There are many albums available through Rounder Records that are of special importance to Kentucky Memories and for anyone with a serious interest in traditional music. Most of these albums are listed with free sound clips for every track! A good place to start would be http://www.rounder.com/series/?sid=581 there is even autobiographies on Buddy Thomas, Snake Chapman and J.P. Fraley along with some fiddle tune transcriptions too. Thank you Rounder! |
Also check out the latest news from the Rounder Archive and read Mark Wilson's comments about the importance of He and Rounder's efforts which resulted in more than 90 albums of traditional music:
"...Neither universities nor the government provided substantive or systematic support for any schedule of preservational field recording during the last quarter of the twentieth century (and continuing). If it had not been for their support, we would have no significant record of the music of Ed Haley, Buddy Thomas, George Hawkins, Joe Cormier, Art Galbraith, Snake Chapman, Willie Kennedy and a host of others."
"Essence of Old Kentucky"
At one time one of the richest veins of fiddle music to be encountered anywhere in the United States was found in rural Lewis County, Kentucky, a pleasant region of wooded hills that borders the Ohio River at the top of the state. There African-American blues inflections introduced syncopation into uplifting square dance rhythms; melancholy shadings of a mountain cast crept into old British melodic stock. Roger Cooper is one of our last homegrown players who has mastered this demanding music, in which the pioneer stirrings of America's distinctive musical forms can be first heard. Extensive notes by producer Mark Wilson are included in a PDF file on the disc.

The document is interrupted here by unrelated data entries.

At the SCAN level, Ni3AlZn2Ga intermetallic in C2/m (remark: doubtful: it includes the strain energy of another functional's geometry) shows an energy of mixing from Ni3Zn3Ga and Ni3Al3Ga in the R-3m structure of 1.882 meV/atom.
At the r²SCAN level, N(C) (site 6 of 8) in W3Si5C8 in Pm (1 of 16 replaced) (remark: doubtful: the cells may differ in a second way, such as a distortion that only some of them made, so their differences needn't come from the stated change) shows a density of states within about 0.4 eV of the Fermi level of 0.253 states/eV per atom.
At the HSE06 level, the (101) surface of Ca9In4 in I4/m (14.7 Å film) shows a work function of 2.64 eV.
According to r²SCAN, Ge(Pb) in pyrite-type PbO2 in Pa-3 (dopant: Ge, 6.25%) has a lattice constant a of 5.322 Å, a mean distance from the doped site to its 6 nearest neighbours of 1.942 Å and a change in volume per atom of -2.479 %.
At the MS2 level, Al(Zn)^0 (next to 3 Al and 9 Zn) in Zn4Al3 intermetallic in P63/m (cell size N_atoms = 28) shows a density of states within about 0.4 eV of the Fermi level of 0.357 states/eV per atom.
According to r²SCAN, Zn(Co) in Co2In3 intermetallic in P-3m1 (1 of 12 replaced) (remark: doubtful: the cells may differ in a second way, such as a distortion that only some of them made, so their differences needn't come from the stated change) has a lattice constant a of 4.428 Å, a lattice constant c of 5.364 Å, a mean distance from the doped site to its 11 nearest neighbours of 2.802 Å and a change in volume per atom of 2.178 %.
According to HSE06, the (101) surface of Cr2CoB2 (chromium cobalt boride) in P4/mbm (9.1 Å thin film) (remark: doubtful: it includes the strain energy of another functional's geometry) has a surface energy of 3.19 J/m².
At the HSE06 level, Sc2SiTe in R-3m shows a density of states within about 0.2 eV of the Fermi level of 0.115 states/eV per atom.
At the WC level, corundum-type In2O3 in R-3c shows a calculated band gap of 1.07 eV. Measurements on it find an optical gap of 3.7 eV (corundum (α)).
According to LDA, V(Cr)^0 (6-fold site) in MgCr5S8 (magnesium chromium sulfide) in I-4m2 (cell size N_atoms = 28) has a density of states within about 0.4 eV of the Fermi level of 0.326 states/eV per atom, a spin polarisation near the Fermi level of 96.95 %, a net spin moment of the cell of 26 μB and a largest spin moment on one atom of 3.535 μB.
According to HSE06, the (110) surface of Mg4ScSe5 (magnesium scandium selenide) in I4/mmm (10.8 Å thin film) has a calculated band gap of 0.00 eV.
According to LDA, the (11-20) surface of SrGeTeO6 in P312 (7.6 Å film) has an electron affinity of 5.29 eV.
According to HSE06, Ag(Ca) (site 2 of 2) in two-layer pseudowollastonite (CaSiO3) (1 of 6 replaced) has a lattice constant a of 11.89 Å, a lattice constant b of 6.797 Å, a lattice constant c of 10.65 Å, a mean distance from the doped site to its 8 nearest neighbours of 2.544 Å and a change in volume per atom of -0.363 %.
At the optB86b-vdW level, Pb7Sn2 intermetallic in P-31m shows an energy of formation of -0.02 eV per atom.
At the B3LYP level, Al(In) in wurtzite InAs (1 of 18 replaced) shows a calculated widest gap near the Fermi level of 0.858 eV and a calculated gap between filled and empty levels of 0.858 eV. As measured, InAs (wurtzite, P63mc) has a band gap of 0.44 eV (nanostructure, 300 K, polarized photocurrent spectroscopy).
According to r²SCAN, Co2PtNi2Al3 in Cmmm has a lattice constant a of 8.194 Å, a lattice constant b of 8.238 Å and a lattice constant c of 2.819 Å.
According to PBEsol, La(Ag)^0 in La5Ag2Zn intermetallic in I4/mcm (cell size N_atoms = 32) has a density of states within about 0.4 eV of the Fermi level of 1.123 states/eV per atom.
At the r²SCAN+rVV10 level, the (010) surface of CaMgNi2In4 intermetallic in Amm2 (8.4 Å thin film) shows a work function of 3.94 eV.
At the rev-vdW-DF2 level, a sheet of 2H-SnS2 in P-3m1 (5 layers) shows an ionization potential of 6.76 eV. Experimentally, SnS2 (P-3m1) has an ionisation energy of 6.54 eV.
At the r²SCAN level, Hf3TaNb3C7 (hafnium tantalum niobium carbide) in Cm shows a density of states within about 0.4 eV of the Fermi level of 0.267 states/eV per atom.
According to r²SCAN, Sc6As2S in C2/m has a lattice constant a of 11.30 Å, a lattice constant b of 3.748 Å, a lattice constant c of 8.650 Å, a density of 4.094 g/cm³, a mean distance to the nearest neighbour of 2.637 Å and a β of the conventional cell of 90.29 °.
According to HSE06, N(i)^0 in tI32-BaGe3 (cell size N_atoms = 32) (remark: doubtful) has a density of states within about 0.4 eV of the Fermi level of 0.285 states/eV per atom.
According to r²SCAN, BaMnFeAs2 in I-4m2 has a lattice constant a of 4.162 Å and a lattice constant c of 12.88 Å.
According to HSE06, Sn(i)^0 in NbSnPtS6 (niobium tin platinum sulfide) in P3m1 (36-atom supercell, elemental reference states) (remark: doubtful: it includes the strain energy of another functional's geometry) has a defect formation energy of 0.53 eV.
Computed values

r²SCAN predicts that the (110) surface of RhZnSb (F-43m) (12.8 Å film) has a surface energy per unit area of 1.0 J/m2.

GGA-PBEsol gives aluminum iron silicide (AlFe9Si6) (Amm2) (close pair) a near-Fermi-level density of states (DOS, window half-width ≈ 0.4 eV) of 0.806 states/eV per atom, an electron spin polarization in an energy window around EF of -28.24 % and a maximum local spin moment of 1.731 Bohr magnetons.

r²SCAN gives V5MnFe4 intermetallic (P4/mmm) (remark: doubtful) a near-Fermi-level density of states (DOS, window half-width ≈ 0.2 eV) of 0.690 states/eV per atom, an electron spin polarization in an energy window around EF of 29.40 % and a maximum local spin moment of 2.903 Bohr magnetons.

HSE06 predicts that the (100) surface of Sr2Pt2In (C2/c) (14.9 Å film) (remark: doubtful: it includes the strain energy of another functional's geometry) has a surface energy per unit area of 0.8 J/m2.

r²SCAN gives the (001) surface of CaMg4Ag2 (P42/mnm) (6.8 Å film) an average nearest-neighbour interatomic distance of 2.840 Å, a slab thickness between the outermost nuclei of 4.475 Å and a minimum distance between any two atoms of 2.742 Å.

r2SCAN+SOC predicts that a substitutional copper impurity at the magnesium site in Mg2AuIn intermetallic (P4/mmm) (1 in 16) has an energy of substitution of 1.0 eV.

r²SCAN gives a (111)-oriented film of Ir3Rh intermetallic (about 9 Å thick, with Co for the outermost Rh) (remark: doubtful) a total magnetic moment per atom of 0.3 Bohr magnetons per atom.

When undoped ZnSnO3 (R-3) is measured, the band gap is 3.7 eV (powder, optical absorption). BEEF-vdW gives a substitutional gold impurity at the tin site in ilmenite-type ZnSnO3 (R-3) (1 in 8) (remark: doubtful) a calculated largest energy gap near the Fermi level of 0.816 eV.

r²SCAN predicts that CaSe2O5 (C2/c) (remark: doubtful) has an effective mass of electrons of 2.32 m_e.

HSE06 predicts that cadmium zinc oxide (CdZnO2) (Pna2_1) has a mean atomic volume of 14 Å3/atom.

B1WC gives Si2CN4 (Aea2) a calculated largest energy gap near the Fermi level of 5.679 eV and a calculated E_LUMO − E_HOMO of 5.679 eV.

PET-OMat-S (machine-learned potential) predicts that Cu3AgCd2Sn2Se8 (C2) has a mean atomic volume of 26 Å3/atom.

GGA-PBEsol gives the neutral hafnium vacancy (site 4 of 4) in Hf8CN7 (P2/m) (32-atom cell) a near-Fermi-level density of states (DOS, window half-width ≈ 0.4 eV) of 0.245 states/eV per atom.

HSE06 gives a (001)-oriented film of FeCo6Ni2 intermetallic (about 10 Å thick (on the ordered crystal's own axes), with Pt for the outermost Co) an E_vac − EF of 4.9 eV.

HSE06 predicts that the (010) surface plane of potassium zirconium fluoride (K2ZrF6) (C2/c) (11.4 Å film) has an average nearest-neighbour interatomic distance of 2.212 Å, a slab thickness between the outermost nuclei of 9.867 Å and a minimum distance between any two atoms of 2.043 Å.

r²SCAN predicts that Sc5Ir3 intermetallic (P6_3/mcm) has a near-Fermi-level density of states (DOS, window half-width ≈ 0.4 eV) of 0.741 states/eV per atom.

vdW-DF3-opt2 gives a substitutional gold impurity at the nickel site in NiGa5 intermetallic (I4/mcm) (1 in 4) (remark: doubtful) a near-Fermi-level density of states (DOS, window half-width ≈ 0.4 eV) of 0.241 states/eV per atom.

r²SCAN gives the (100) surface plane of strontium ruthenium silicide (SrRuSi3) (I4mm) (8.4 Å film) a near-Fermi-level density of states (DOS, window half-width ≈ 0.2 eV) of 0.496 states/eV per atom.

AM05 predicts that a substitutional sulfur impurity at the arsenic site (site 4 of 4) in GaAl4PAs4 (P1) (1 in 12) (remark: doubtful: it includes the strain energy of another functional's geometry) has an energy of substitution of 0.2 eV.

MEAM (force field) predicts that Ni3Cu4 intermetallic (C2/m) has a K0 of 162 GPa.

r²SCAN gives a substitutional palladium impurity at the platinum site in PtCu3 intermetallic (Pm-3m) (1 in 8) a near-Fermi-level density of states (DOS, window half-width ≈ 0.4 eV) of 0.456 states/eV per atom.

HSE06 gives the neutral germanium vacancy (next to 4 Si) in Ge3Si7C2 (P3m1) (48-atom cell, from the pure elements) (remark: doubtful: it includes the strain energy of another functional's geometry) a ΔEf of 2.1 eV.

SevenNet-l3i5 (machine-learned potential) gives a neutral oxygen interstitial defect in BaAuSn intermetallic (Imm2) (24-atom cell, from the pure elements) a ΔEf of -2.7 eV.

GGA-PBEsol predicts that Sc2SnN (R-3m) (remark: without LO-TO splitting) has a top zone-centre optical mode of 490 cm-1.

LDA predicts that an atomically thin sheet of Pt2Se3Te (Pm) (3 layers) has a near-Fermi-level density of states (DOS, window half-width ≈ 0.2 eV) of 0.228 states/eV per atom.

PET-OMAD-S (machine-learned potential) predicts that the (001) surface of BaInSb (Pnma) (9.9 Å film) has a surface energy per unit area of 0.5 J/m2.

HSE06 gives magnesium zinc cadmium telluride (Mg4ZnCd3Te8) (C2) a mean atomic volume of 34 Å3/atom.

GGA-PBEsol gives the (100) surface plane of Ca3RhCu intermetallic (Pmmn) (12.6 Å film) (remark: doubtful) a near-Fermi-level density of states (DOS, window half-width ≈ 0.2 eV) of 0.592 states/eV per atom.

GGA-PBEsol predicts that Fe2PtNi intermetallic (I-4m2) has a K0 of 216 GPa.

r²SCAN predicts that a substitutional tin impurity at the germanium site in ZnGePAs (I2_12_12_1) (1 in 8) has an energy of substitution of 0.1 eV.

GGA-PBEsol predicts that Rh3NiGa2 intermetallic (P-3m1) has a K0 of 222 GPa.

HSE06 gives Zn6TeSe5 (C2) a median energy of optical transitions of 5.232 eV.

"Going Back to Old Kentucky"
The green rolling hills of Lewis County, Kentucky along the Ohio River were once home to some of the most beautiful fiddle music in America. Roger Cooper grew up listening to the great players of the region and through his music and his accompanying reminiscences, Roger evokes the days when paddlewheels pushed lazily up the river and country farmers would attempt to best one another in fiddle contests.